The Turkish original of this article was published as  Tartışmak zamanı  on 8th June 2015.

         

 

These elections were of truly strategic importance. And they have resulted in a power configuration that has strategic implications commensurate with that importance. At the moment these are piping hot, and I suspect that we may not be fully capable of grasping their potential impact on our political life. We can only sense that we are in the midst of an all-shifting earthquake.

 

These are not results that are compatible with apologetic interpretations which begin by referring to "the fatigue of thirteen years" or the burden of "too long being the first party."

 

First and foremost, this is Erdoğan's first electoral defeat. He was the one who, as the main actor on the political stage, set the agenda, interacted directly with the people, and fashioned political discourse. As Vahap Coşkun has written, in case of failure as well as success it wouldn't be fair to bill anybody other than Erdoğan. I am not simply referring to what he has done since he became president. His blatant interventions in a series of topics like the transparency law, the candidacy of Hakan Fidan, the interest rate debate, the question of the ministers accused of corruption, and the Dolmabahçe agreement constitute only one part of the story. An accurate reading of this defeat requires us to dig deeper.

 

It might be helpful to start with a framework that I had suggested earlier (AKP gerçeği ve Erdoğan’ın liderliği üzerine düşünceler [Reflections on the fact of the AKP and Erdoğan's leadership], 11.3.2015). In that article, I had pointed to the multi-layered sociology of the AKP electorate, trying to illustrate through examples the various objections to Erdoğan's line that it might engender. I had argued that the weakening of the "glue of threat perceptions" helping to bond conservatives could devalue the perceived need for an "unbending will" or a "single decision-maker" while promoting complaints against current policies or practices. I had voiced my anxiety about the negative fallout that was accumulating in many areas ranging from corruption allegations to the new presidential palace, or from disagreements over the interest rate to those Middle Eastern policies that were putting a strain on relations with the West.

 

Popular estrangement due to over-concentration of power

 

Taken singly, such incidents might not have amounted to much.
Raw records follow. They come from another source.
Task: estimate the r²SCAN+rVV10 result for CdSn3O4 (Pmm2) (remark: without LO-TO splitting).
Answer: highest zone-center phonon frequency 522 cm⁻¹

Q: What does optB88-vdW give for GaGe2SbSe5 (P3m1) (on the lattice of ScGe2SbSe5)?
A: The density of states within about 0.2 eV of the Fermi level is 0.333 states/eV per atom.

Task: estimate the r2SCAN result for Sr6AlFeO2 (Fm-3m) (-1.5% uniaxial strain along [111]) (remark: doubtful).
Answer: volume 27.4 Å³ per atom

Task: estimate the DD-RSH-CAM+SOC result for Li₆YLuAs₄ (lithium yttrium lutetium arsenide) (C2/m) (under biaxial strain of +3% in the (100) plane).
Answer: computed band gap 0.58 eV

Q: What does r²SCAN+D4 give for Cd2 In1 N4 P1 (Pmn2₁)?
A: The volume is 13.3 Å³ per atom.

Task: estimate the PET-OMat-S (machine-learned potential) result for Na2AgTlBr6 (R3).
Answer: volume 30.9 Å³ per atom

Q: What does PET-OMat-S (machine-learned potential) give for ZrMoN₂ (zirconium molybdenum nitride) (P312)?
A: The bulk modulus is 268 GPa.

Task: estimate the LDA result for ordered Hf₀.₅Zr₀.₅S₂ (P-3m1) ((0001)-plane biaxial strain: +2.25%, cell clamped out of plane).
Answer: energy relative to the unstrained cell 10.38 meV/atom and mean in-plane stress, positive in tension 3.636 GPa

Task: estimate the r2SCAN result for ordered La₃As₁.₅P₀.₅ (Cm).
Answer: volume 33.6 Å³ per atom

Task: estimate the optB88-vdW result for Hf3MoN4 (I4/mmm) (remark: doubtful: it includes the strain energy of another functional's geometry).
Answer: formation energy -1.68 eV per atom

Q: What does HSE06 give for As3 Be1 Cd1 Sb1 Sn2 (Cm) (remark: doubtful: it includes the strain energy of another functional's geometry)?
A: The formation energy is -0.17 eV per atom.

Q: What does PBEsol give for the Pt-Ni-Ga compound Pt₂NiGa (P4/mmm)?
A: The net magnetic moment is 0.13 μB per atom.

Task: estimate the PBEsol result for Cd4 S3 Se1 Te2 Zn2 (C2).
Answer: volume 26.2 Å³ per atom

Task: estimate the r²SCAN+D3(BJ)-ATM result for BaY₂O₄ (barium yttrium oxide) (Fd-3m).
Answer: static dielectric constant 14.5

Task: estimate the SCAN result for Sc₂AlN₃ (scandium aluminum nitride) (P-3m1) (under biaxial strain of -1.5% in the (0001) plane).
Answer: volume 10.1 Å³ per atom

Task: estimate the mBJ result for Cd3 Hg1 S1 Te3 (Pm) (pressure: 6 GPa).
Answer: computed smallest direct gap 1.306 eV

Task: estimate the PBEsol on HSE06 bands + SOC result for ordered GaSe₀.₅S₀.₅ (R3m).
Answer: electron mobility at 300 K (mean over directions) 102.0 cm²/(V s), electron mobility at 300 K (in the basal plane) 101.0 cm²/(V s), electron mobility at 300 K (along c) 103.8 cm²/(V s), electron mobility at 300 K (in the strained plane, on average) 101.0 cm²/(V s), electron mobility at 300 K (normal to the strained plane) 103.8 cm²/(V s) and hole mobility at 300 K (mean over directions) 79.42 cm²/(V s)
In experiments on GaSe0.5S0.5 (alloy, P63/mmc), the electron mobility is 80 cm²/(V s) (1.5e+12 carriers per cm³, 295 K, Hall mobility, Hall effect).

Q: What does r²SCAN+rVV10 give for VSnTaS₆ (vanadium tin tantalum sulfide) (P3m1)?
A: The density is 4.984 g/cm³, the mean distance to the nearest neighbour is 2.467 Å, the lattice constant a is 3.451 Å, the lattice constant c is 17.54 Å and the mean distance from the V site to its 6 nearest neighbours is 2.404 Å.

Q: What does MACE-MPA-0 (machine-learned potential) give for the La-Hf-Ni compound LaHfNi₂ (Amm2)?
A: The bulk modulus is 68 GPa.

Q: What does r²SCAN+D3(BJ) give for PoTeCl2 (C2/m)?
A: The computed band gap is 0.73 eV.

Q: What does GFN1-xTB (tight binding) give for hexagonal BN (uniaxial strain ∥ [1-100]: +1.5%, transverse dimensions constant)?
A: The energy relative to the unstrained cell is 5.303 meV/atom and the uniaxial stress, positive in tension is 11.98 GPa.

Task: estimate the PBEsol result for cotunnite-type CaH₂.
Answer: shear modulus (Hill average) 35.02 GPa, Young's modulus (Hill average) 85.23 GPa, Poisson's ratio (Hill average) 0.217, longitudinal speed of sound in a polycrystal 6.892 km/s and transverse speed of sound in a polycrystal 4.144 km/s

Q: What does r2SCAN give for ThCr2Si2-type GdIr₂Si₂?
A: The net magnetic moment is 0.00 μB per atom.

Q: What does PBEsol give for Ti2NiH2 (I4/mmm)?
A: The formation energy is -0.47 eV per atom.

Task: estimate the r²SCAN+D3(BJ)-ATM result for LiNbO3-type MgTiO₃ (R3c).
Answer: computed smallest direct gap 4.055 eV
When MgTiO3 (geikielite, R-3) is measured, the band gap is 3.7 eV.

Task: estimate the r2SCAN result for Li4SrAs2 (R-3m).
Answer: lattice constant a 4.401 Å, lattice constant c 24.05 Å, density 3.276 g/cm³ and mean distance to the nearest neighbour 2.676 Å

Q: What does PBEsol give for Ni₂AuSi (nickel gold silicide) (P4/mmm) (constrained to the Ni₂AuGa lattice)?
A: The mean Fermi velocity is 3.065 10⁵ m/s, the Drude plasma energy (mean over directions) is 4.436 eV, the Drude plasma energy (in the basal plane) is 4.636 eV and the resistivity times mean free path, ρλ (mean over directions) is 9.140 10⁻¹⁶ Ω m².

Q: What does r2SCAN give for NbW2Mo9 (Immm) (-0.75% biaxial strain in the (010) plane)?
A: The density of states within about 0.4 eV of the Fermi level is 0.532 states/eV per atom, the energy relative to the unstrained cell is 2.614 meV/atom and the mean in-plane stress, positive in tension is -3.562 GPa.

Task: estimate the optB88-vdW result for LiScBr₄ (lithium scandium bromide) (P2/m) (remark: without LO-TO splitting).
Answer: highest zone-center phonon frequency 324 cm⁻¹

Task: estimate the PBEsol result for Ba1 O6 Sr1 Te1 Zn1 (F-43m).
Answer: mean electron effective mass 0.21 electron masses

Q: What does BEEF-vdW give for Zr5VAu2 (P-4m2) (remark: not the ground state)?
A: The volume is 20.2 Å³ per atom.

Q: What does PET-OMat-S (machine-learned potential) give for Nb2Mo4RuPt (Pmmm)?
A: The lowest optical phonon at the zone centre (negative if imaginary) is 92.30 cm⁻¹.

Calculated properties

PET-OMAD-S (machine-learned potential) run on Cd4BeSe2Te3 (space group Imm2) finished: formation energy per atom = -0.42 eV atom⁻¹
r2SCAN run on delta′-Ti2N (space group I41/amd) finished: density of states N(E) averaged over approximately EF ± 0.2 eV = 0.425 states/eV per atom
PBEsol run on cubic perovskite RbZnF3, strained +0.75% in shear between [110] and [001] finished: energy relative to the unstrained structure = 0.090 meV atom⁻¹, shearing stress (τ) = 0.286 GPa
WC run on Ru2FePb (space group Fm-3m) finished: net magnetization = 1.05 μB/atom
r2SCAN run on CoNiIn2 (space group P4/mmm) finished: density of states N(E) averaged over approximately EF ± 0.2 eV = 0.432 states/eV per atom, Fermi velocity averaged over the Fermi surface = 6.097 10⁵ m/s, near-EF spin polarization = -21.81 %, largest local magnetic moment (spin contribution) = 1.262 Bohr magnetons
SevenNet-0 (machine-learned potential) run on TiCrCo2Sb2 (space group R3m) (remark: without LO-TO splitting) finished: maximum zone-center phonon frequency (no LO-TO splitting) = 201 cm^-1
PBEsol run on AgCuClBr (space group P3m1) finished: volume per atom = 23.3 Å³ per atom
PBEsol run on SnTe2 (space group I-42d) finished: volume per atom = 35.9 Å³ per atom
PBE run on CaF2 (space group Fm-3m) finished: volume per atom = 14.0 Å³ per atom; vs observed: volume 13.58 Å³/atom (diffraction)
PBE0 run on SnSi5C6 (space group P3m1) finished: computed band gap = 2.34 eV
PET-OMAD-S (machine-learned potential) run on ScAuGe (space group P63mc) finished: volume per atom = 18.2 Å³ per atom; vs observed: volume 18.34 Å³/atom (diffraction)
PBEsol run on MgHgZnO3 (space group P3m1) finished: D_calc = 8.483 g/cm³, mean nearest-neighbor separation = 2.171 Å, cell length a = 3.103 Å, lattice parameter c = 7.938 Å, mean distance d_avg of the 6 nearest atoms from the O site = 2.235 Å
vdW-DF2 run on TiOsP (space group P-62m), -1% biaxial strain in the (10-10) plane finished: energy relative to the unstrained structure = 3.070 meV atom⁻¹, mean in-plane stress σ∥ (positive = tensile) = -3.443 GPa
PET-OMat-S (machine-learned potential) run on Nb2TaVO8 (space group Cmm2) (remark: not the ground state) finished: volume per atom = 12.1 Å³ per atom
PBE run on Pb2SnO3 (space group P21/m), uniaxial strain ε = -3.6% along [100] finished: computed Eg (direct) = 1.905 eV
LDA run on h-BN (space group P63/mmc), -3% biaxial strain in the (0001) plane, other dimensions held finished: energy relative to the unstrained structure = 61.28 meV atom⁻¹, mean in-plane stress σ∥ (positive = tensile) = -40.93 GPa
PBEsol run on SiGe (space group Cm), at 0.5 GPa finished: maximum first-shell Ge–neighbour separation r_max = 2.454 Å, ΔV/V = -0.595 %
PBEsol run on W2MoO9 (space group Cmmm), -2% biaxial strain in the (001) plane (remark: doubtful: the gap is so narrow that the bands may be inverted) finished: direction-averaged hole mass mh (harmonic mean) = 1.844 m_0
PBE run on Ag3BO3 (space group R-3c), +0.75% biaxial strain in the (0001) plane (remark: doubtful) finished: direction-averaged hole mass mh (harmonic mean) = 3.017 m_0
PBE run on ordered Zr0.5Ti2.5N2O3 (space group Cm) finished: formation energy per atom = -2.35 eV atom⁻¹
PET-OMAD-S (machine-learned potential) run on ordered Zr0.5Ti0.5H (space group Pmmm), (010) biaxial strain, ε = -2% finished: volume per atom = 11.1 Å³ per atom
PBE run on ZnSiSb2 (space group R3m), lattice fixed to that of ZnSiBi2 finished: density of states N(E) averaged over approximately EF ± 0.2 eV = 0.262 states/eV per atom, Fermi velocity averaged over the Fermi surface = 4.040 10⁵ m/s
r2SCAN run on Ga2TeSe, sheet finished: electron effective mass = 0.17 m_0
PET-OMAD-S+D3(BJ) (machine-learned potential) run on cubic BaTiO3 finished: bulk modulus = 178 GPa; vs observed: bulk modulus 200 GPa (cubic perovskite)
rSCAN run on CoPd3Ge2Si2 (space group Pm), at a pressure of 3 GPa finished: density of states N(E) averaged over approximately EF ± 0.2 eV = 0.275 states/eV per atom
optB88-vdW run on Hf2Pd (space group I4/mmm) finished: Debye temperature ΘD from the average sound velocity = 257.9 K
MACE-MPA-0 (machine-learned potential) run on KScNb2O6 (space group Amm2) finished: lowest q = 0 optical phonon frequency ν_opt (minus sign if imaginary) = 42.73 cm^-1
MS2 run on PtPd3Ni2Si3 (space group Amm2), uniaxial strain ε = +2% along [100] finished: density of states N(E) averaged over approximately EF ± 0.2 eV = 0.215 states/eV per atom
r2SCAN run on naquite (FeSi), under uniaxial strain of +1.6% in the [111] direction, other dimensions fixed finished: computed Eg (direct) = 0.334 eV; vs observed: unstrained FeSi (P213): smallest direct gap 0.08 eV (single crystal, 4.2 K, infrared reflectivity and THz spectroscopy)
PBEsol run on Mg (space group Fm-3m) (remark: doubtful) finished: Fermi velocity averaged over the Fermi surface = 11.38 10⁵ m/s, energy difference ΔE with respect to the P63/mmc phase = -2.35 meV atom⁻¹
PBEsol run on ordered Ge0.8Si0.2 (space group Imma), (010) biaxial strain, ε = -3% finished: volume per atom = 21.2 Å³ per atom
PET-MAD-S 1.6 (machine-learned potential) run on GeSi2 (space group Cm), uniaxial strain ε = -2% along [100] finished: volume per atom = 20.8 Å³ per atom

But the real focus of all such critiques was this: Across civil society there was an emerging hunch that their increasing sense of unease was going unheeded on the political scene, and to think that "the unbending will" that was being made so much of was closing itself not only to the forces of the old order, but also to influences emanating from within. People are capable of disagreeing with yet tolerating certain attitudes from the political movement that they support. But if you come to believe that your preferences no longer matter, and your disapproval has been rendered permanently ineffective, this becomes a major issue in itself. A crisis of representation arises.

 

There can be no doubt whatsoever that this is how the "presidential system" which Erdoğan put all his weight behind came to be regarded by a section of the conservative electorate. It has also become clear that this segment is large enough to deny an absolute majority to the AKP. This, I would say, is a huge lesson. It refutes all the speculations about a narrow-minded "culture of submission" that is supposed to characterize conservative sociology. Let us simply make a note of this as a positive for democracy.

 

Missions and realities

 

But there is another and equally important question, I believe, that we have to address. Turkey's conservative sociology is not one that can unconditionally assume a role of "patron to the entire oppressed Islamic world." It is not homogenous enough to respond wholeheartedly to such ideology-intensive appeals. It displays a multi-layered texture comprising urbanizing, modernizing, and (as Etyen Mahcupyan has frequently stressed) increasingly hybrid elements. It is true that such spiritual missions may have an exciting impact on a society deprived of its self-esteem. But there are also risks associated with such missions, and powerful pragmatic sensors are also capable of being activated to warn people against them.

 

Once the overall orientation of the Arab uprisings had become clear, and in the aftermath of the 17-25 December attempt to bring the government down, but with victory in the local elections to build on, new adjustments could have been made in Middle Eastern politics and relations with the West. But this is very far from what actually happened. A rigid policy based on previous expectations was maintained. I suspect that the government hoped to benefit from such hard-lining in domestic politics. Instead, it seems to have backfired as it did not reverse the AKP's implosion toward its core constituency, and had a negative impact on the voting as a whole. This, then, is a second major lesson

— that a movement with such grand claims of transforming Turkey, which should therefore have been able to open up to the secular elements of society, should end up suffering losses even in its own base through such ideological over-emphasis. It would be in Erdoğan's own interest, I would say, to try and read the election results through this perspective.

 

Ethnicity trumping conservatism

 

Another vital issue is the Kurdish question. We can easily say that the HDP is the single biggest winner of these elections. 

 

For democracy and the flow of politics into legal channels, it is of course positive for the Kurdish movement to be represented strongly in parliament. But whether such expectations will be realized in practice will depend on the route to be taken by the Kurdish political movement.

 

There is another point that I would like to highlight. Recently there has emerged a widespread perception of the HDP developing into "a party for all Turkey." This may lead to obscuring a new reality, which is that the HDP has become more of a "Kurdish party" than ever. It has won almost unrivaled representation in the Kurdish region. At no point during the current protracted revolt has there been such a comprehensive political unification within Kurdish society.

 

Previously, the AKP had been capable of achieving an integrative equilibrium in the region through the conservative Kurdish population under its influence. All global or local actors were able to make their political calculations on this basis. Now, however, the AKP has significantly has lost its ability to unite some Turks and Kurds on the basis of a conservative identity, while the Kurdish movement has succeeded in unifying conservative and secular Kurds on the basis of an ethnic identity. This is novel and very significant development.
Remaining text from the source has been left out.